With the approval of Yoko, Lennon and Pang began an affair that lasted around 18 months. That may have been one of the reasons the original final mix of Mind Games was a little wanting. Not only was Lennon distracted, but he also relied upon Yoko’s advice and support when it came to music.
“Yoko was a formidable presence in the studio,” says Keltner. “We all took her very seriously. She would sit in the control room, she would make comments, which is a real no-no in most worlds – you wouldn’t have your spouse sat in your place of work telling you what they think. But she did and we listened. I considered her a part of the production and if she said a song was too fast, even if John disagreed, it caused me to think about my playing and maybe make an adjustment. I always listened to what she was saying.”
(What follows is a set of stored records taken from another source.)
Estimates from a network trained on simulations:

| Crystal | Symmetry | Theory | Result |
|---|---|---|---|
| Fe₃O₁₂SiSr₄ | Im-3m | ML-r2SCAN+U | compression modulus 170 GPa |
| S in Rh at 750 K | - | ML-r2SCAN | grain-boundary segregation free energy ΔG_seg -1.54 eV |
| SrAg2NiF6 | Pmmn | ML-r2SCAN+U | CBM effective mass 0.54 m_e |
| BrCa₂O₄P | P2₁ | ML-r2SCAN | ε∞ 2.91 |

In September 1973, almost as soon as the album was completed, Lennon took himself away to Los Angeles, for what was initially intended as two-week holiday. Lennon stayed at an apartment belonging to his lawyer, Harold Seider. From there, Pang called Tony King – a British publicist and plugger who knew Lennon through Andrew Loog Oldham, in town working on Ringo’s album.
“May Pang said that John would like me to help launch his album,” says King. “I had always been rather nervous of John because he could be very sharp, so I wasn’t exactly comfortable with meeting him. I didn’t know what version of John I was going to get! But he was so friendly and could not have been nicer. He treated me like an old friend, which was a bit over the top because I wasn’t.”
During their initial conversation, King began to realise Lennon and Pang’s relationship was not quite as simple as secretary and boss. King took Lennon out to dinner to continue the meeting but was so flustered by having him in his car that he couldn’t park. “I told him to get out the car, go into the restaurant and wait for me,” he says. “It’s not every day you are driving down Santa Monica Boulevard with John Lennon sitting in the passenger seat. He found that hilarious.”
It says much about the Lennon-Ono relationship that King was dispatched to New York to meet Yoko, who was still in charge of business affairs. “Yoko always had that ability to keep him calm, but she had got a bit fed up,” he says. “There was a lot of drinking and infidelity and she’d had enough, so set him up with May and sent him away. But he spoke to her every day, sometimes three times a day. She wanted to meet me to see what kind of a person I was. Could I be trusted around her wayward husband? I went to New York and we got on really well, I liked her a lot. She was very sad about the break-up and I had to comfort her a bit. John told me that Yoko liked me, so I was in. It seemed that even apart, they were together. May was great but I always knew the power was with Yoko.”
Gruen never made it down to LA, which, he quips, is “why I’m still alive today”. But he also felt that the Lennon-Pang affair was a temporary thing. “He was calling Yoko every day,” he says. “But she didn’t want to be with a drunk, depressed guy.”
King told Lennon some home truths. He had lost part of his audience with Some Time In New York City. That album’s sole single, “Woman Is The N***** Of The World” was hardly radio-friendly and while “Mind Games” was much better, Lennon still had a lot of making up do to. King schmoozed Paul Drew – who ran the influential RKO radio chain – and introduced Lennon to everybody who mattered at Capitol. Lennon was sent out to do interviews with the influential trade papers, reassuring them that he was a musician and not an activist. They also made a TV commercial for Mind Games where King dressed as Queen Elizabeth II while Lennon and new friend Elton John guffawed from the sidelines. “John did anything I suggested,” says King. “It was a bit of a humbling time but that was the charm of him, he never once puffed up his feathers about anything.”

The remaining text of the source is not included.